A good unit test should be:

  • Easy to write. Developers typically write lots of unit tests to cover different cases and aspects of the application’s behavior, so it should be easy to code all of those test routines without enormous effort.
  • Readable. The intent of a unit test should be clear. A good unit test tells a story about some behavioral aspect of our application, so it should be easy to understand which scenario is being tested and — if the test fails — easy to detect how to address the problem. With a good unit test, we can fix a bug without actually debugging the code!
  • Reliable. Unit tests should fail only if there’s a bug in the system under test. That seems pretty obvious, but programmers often run into an issue when their tests fail even when no bugs were introduced. For example, tests may pass when running one-by-one, but fail when running the whole test suite, or pass on our development machine and fail on the continuous integration server. These situations are indicative of a design flaw. Good unit tests should be reproducible and independent from external factors such as the environment or running order.
  • Fast. Developers write unit tests so they can repeatedly run them and check that no bugs have been introduced. If unit tests are slow, developers are more likely to skip running them on their own machines. One slow test won’t make a significant difference; add one thousand more and we’re surely stuck waiting for a while. Slow unit tests may also indicate that either the system under test, or the test itself, interacts with external systems, making it environment-dependent.
  • Truly unit, not integration. As we already discussed, unit and integration tests have different purposes. Both the unit test and the system under test should not access the network resources, databases, file system, etc., to eliminate the influence of external factors.

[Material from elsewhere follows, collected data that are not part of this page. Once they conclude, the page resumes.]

{"formula": "film of Ni3Ge on 3C-SiC(110)", "xc": "ML-r2SCAN with HSE06 band edges", "remark": "this method failed a lab check", "φ_Bn [eV]": 0.7}
{"formula": "HfPd3Pt4", "sg": "Immm, orthorhombic", "xc": "ML-r2SCAN", "plasma energy [eV]": 4.1}
{"formula": "In3Ag2Ge3Pd4", "sg": "C2/m, monoclinic", "xc": "ML-r2SCAN", "shear modulus [GPa]": 27}
{"formula": "β-(In0.125Ga0.875)2O3/β-(Al0.375Ga0.625)2O3 on β-Al0.75In0.5Ga0.75O3(010)", "xc": "an ML model of a dielectric-dependent hybrid with spin–orbit coupling", "remark": "this method failed a lab check", "valence-band offset (first layer minus the second layer) [eV]": -0.1}
{"formula": "ordered Rb0.625Li0.375TiO5As", "sg": "P1, triclinic", "xc": "ML-r2SCANh", "low-frequency dielectric constant": 14}
{"formula": "melt-quenched amorphous As33Te30Se25S12", "xc": "ML-r2SCAN+D3", "remark": "a learned potential made the glass", "formation energy [eV per atom]": 0.0}
{"formula": "Zn2H3F", "sg": "P43212, tetragonal", "xc": "ML-r2SCAN", "hole effective mass [m_0]": 1.0}
{"formula": "NaRa10MoTe8Se4", "sg": "C2/c, monoclinic", "xc": "ML-HSEsol", "estimated band gap E_g [eV]": 1.7}
{"formula": "Sr5Bi3N", "sg": "P63/mcm, hexagonal", "xc": "ML-r2SCAN+rVV10", "plasma energy [eV]": 1.9}
{"formula": "CaCdSe2", "sg": "Pmn21, orthorhombic", "case": "(010) surface", "xc": "ML-r2SCAN+rVV10", "E_vac − E_VBM [eV]": 6.0}
{"formula": "P63mc MgTe(10-10) on I41/amd GdVO4(110)", "xc": "ML-r2SCAN+rVV10 with HSE06 band edges", "remark": "4f levels left out", "valence-band offset (film minus the substrate) [eV]": 3.3}
{"formula": "Ca2La2MgTi3O12", "sg": "P21/c, monoclinic", "case": "(011) surface", "xc": "ML-r2SCAN", "surface energy γ [J m-2]": 1.3}
{"formula": "melt-quenched amorphous Te61Se19Ag12Si8", "xc": "ML-r2SCAN with HSE06's shift", "remark": "a learned potential made the glass; this method failed a lab check", "estimated E_g (Tauc) [eV]": 0.5}
{"formula": "La3NiPt2Cu3", "sg": "P-62m", "xc": "ML-r2SCAN", "plasma energy [eV]": 3.5}
{"formula": "a-Fe47W34B19", "xc": "ML-r2SCAN", "remark": "a learned potential made the glass; the modulus is about 15% above a fully relaxed glass's", "modulus of elasticity [GPa]": 201}
{"formula": "crystalline NbC electrode on amorphous HfO2", "xc": "ML-r2SCAN", "remark": "a learned potential made the glass", "unrelaxed W_sep [J m-2]": 1.6}
{"formula": "NaH2PO4·H2O", "sg": "Pna21", "xc": "ML-HSE06", "estimated band gap E_g [eV]": 7.3}
{"formula": "Ba0.5Ca0.5Zr0.75Ge0.25O3/SrSnO3 on CaSnO3(001)", "xc": "an ML model of a dielectric-dependent hybrid with spin–orbit coupling", "remark": "this method failed a lab check", "conduction-band offset (second layer minus the first layer) [eV]": -1.5}
{"formula": "monoclinic MgWO4(010)/cubic MgO(100) junction", "xc": "ML-r2SCAN+rVV10", "remark": "this method failed a lab check", "work of separation W_sep [J m-2]": 1.1}
{"formula": "amorphous Sc2Zr2O7 on Si", "xc": "ML-r2SCAN with hybrid band edges", "remark": "a learned potential made the glass; this method failed a lab check", "conduction band offset (insulator relative to the semiconductor) [eV]": 1.3}
{"formula": "GdIn31O48", "sg": "P1, triclinic", "case": "(111) surface", "xc": "ML-r2SCAN", "E_vac − E_VBM [eV]": 6.2}
{"formula": "Sc12Ni5In", "sg": "Immm, orthorhombic", "case": "(001) surface", "xc": "an ML model of the study of adsorption in HSE06 (starting from r2SCAN's structures)", "HSE06 adsorption energy of S [eV]": -3.9}
{"formula": "Sr4Cu3In", "sg": "Pmm2, orthorhombic", "xc": "ML-r2SCAN", "plasma energy [eV]": 3.3}
{"formula": "AlSbTe3", "sg": "P-3m1, trigonal", "case": "(10-11) surface", "xc": "ML-r2SCAN", "surface energy γ [J m-2]": 0.2}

Many DevTest teams require developers to include unit tests for the functionality they add or change during a commit, but are then often surprised to find bugs that are only exhibited in the wild. This is because unit tests only exercise small portions of the system in isolation; they are necessary, but not at all representative of how an entire system will function.  However, they are also the foundation of the testing pyramid.  We don’t want to “throw garbage over the wall” to our QA or Ops group to find what might be relatively simple bugs that bring down our system or cause it to behave is ways we don’t want.

Things to avoid when making testable code

As developers, when we write our code, we should keep in mind that unit tests are an integral part of our jobs, and as such, avoid some common pitfalls that make our code hard to test, such as:

Static Properties and Fields

Static properties and fields or, simply put, global state, can complicate code comprehension and testability, by hiding the information required for a method to get its job done, by introducing non-determinism, or by promoting extensive usage of side effects. Functions that read or modify mutable global state are inherently impure.

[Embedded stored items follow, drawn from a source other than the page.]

Q: What does ML-r2SCAN+rVV10 shifted to the HSE06 gap give for C6H3Bi3F9K3 in P-1?
A: The onset of direct absorption at 1 per μm is 4.39 eV.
Learned estimates of DFT results for possibly hypothetical materials (not first-principles results).

Y11Ti4Hg9 (Cmmm), neutral Y vacancy, Y-rich by ML-DFT (r2SCAN) -> energy of formation 1.68 eV
orthorhombic ordered HfGe₁.₅Si₀.₅ (C222₁), neutral Vac_Si, Si-rich by ML-DFT (r2SCAN) -> energy of formation 1.76 eV
Ti8Au2C3N3 (P-3m1), neutral N vacancy, N-rich by ML-DFT (r2SCAN) -> energy of formation 3.66 eV
wadeite-type Rb₂SnSi₃O₉, neutral Vac_Rb, Rb-rich by ML-DFT (r2SCAN) -> energy of formation 5.76 eV
monoclinic La₃GeN (P2), neutral Vac_N, N-rich by ML-DFT (r2SCAN) -> energy of formation 3.55 eV
tetragonal LiGa₂AsS₂ (I4̄m2), neutral Vac_As, As-rich by ML-DFT (r2SCAN) -> energy of formation 3.62 eV
Ra2PaN3 (C2/m), neutral N vacancy, N-rich by ML-DFT (r2SCAN) -> energy of formation 2.60 eV
orthorhombic CaYCu₂Si₄ (Amm2), neutral Vac_Ca, Ca-rich by ML-DFT (r2SCAN) -> energy of formation 3.32 eV
Sr3MoO6 (P1), neutral O vacancy, O-rich by ML-hybrid DFT (HSE06) -> energy of formation 4.49 eV
LaCoGa (Pnma), neutral Co vacancy, Co-rich by ML-DFT (r2SCAN) -> energy of formation 0.28 eV
rhombohedral CaMgSe₂ (R3̄m), neutral Vac_Se, Se-rich by ML-r2SCAN+rVV10 -> energy of formation 4.89 eV
monoclinic VO₂ (P2₁/c), neutral Va_O, O-rich by ML-DFT (r2SCAN) -> energy of formation 3.13 eV
Cs7O2Te (I4/mmm), neutral O vacancy, O-rich by ML-DFT (r2SCAN) -> energy of formation 3.25 eV
orthorhombic VMo₅Rh₆ (Immm), neutral Va_Rh, Rh-rich by ML-DFT-PBEsol -> energy of formation 3.16 eV
orthorhombic CoGeO₃ (Pbca), neutral Vac_O, O-rich by ML-DFT (r2SCAN) -> energy of formation 3.51 eV
orthorhombic LuNpON (Pmma), neutral Vac_Lu, Lu-rich by ML-DFT (r2SCAN) -> energy of formation 3.24 eV
orthorhombic NbMoSe₄ (Pmmn), neutral Vac_Se, Se-rich by ML-r2SCAN+rVV10 -> energy of formation 2.60 eV
Be2Al2O5 (C2221), neutral Al vacancy, Al-rich by ML-DFT (r2SCAN) -> energy of formation 12.75 eV
monoclinic Ga₂Se₃ (Cc), neutral Vac_Se, Se-rich by ML-r2SCAN+D4 -> energy of formation 1.71 eV
RbSnBiTe3 (P3m1), neutral Te vacancy, Te-rich by ML-r2SCAN+rVV10 -> energy of formation 2.08 eV
monoclinic Ca₂As₂O₇ (C2), neutral Vac_O, O-rich by ML-DFT (r2SCAN) -> energy of formation 2.05 eV
monoclinic Zn₈CrCd₂InTe₁₂ (P2₁/m), neutral Vac_Cr, Cr-rich by ML-DFT (r2SCAN) -> energy of formation 0.38 eV
orthorhombic Cs₂PbZnO₄ (Ccce), neutral Vac_O, O-rich by ML-DFT (r2SCAN) -> energy of formation 1.59 eV
Sm2O3 (Ia-3), neutral O vacancy, O-rich by ML-r2SCAN+U -> energy of formation 6.87 eV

Essentially, the Singleton pattern is just another form of the global state. Singletons promote obscure APIs that lie about real dependencies and introduce unnecessarily tight coupling between components. They also violate the Single Responsibility Principle because, in addition to their primary duties, they control their own initialization and lifecycle.

The new Operator

Newing up an instance of an object in order to get some job done introduces the same problem as the Singleton anti-pattern: unclear APIs with hidden dependencies, tight coupling, and poor testability.

Static Methods

Static methods are another potential source of non-deterministic or side-effecting behavior. They can easily introduce tight coupling and make our code untestable.


Obviously, writing testable code requires some discipline, concentration, and extra effort. But software development is a complex mental activity anyway, and we should always be careful, and avoid recklessly throwing together new code from the top of our heads.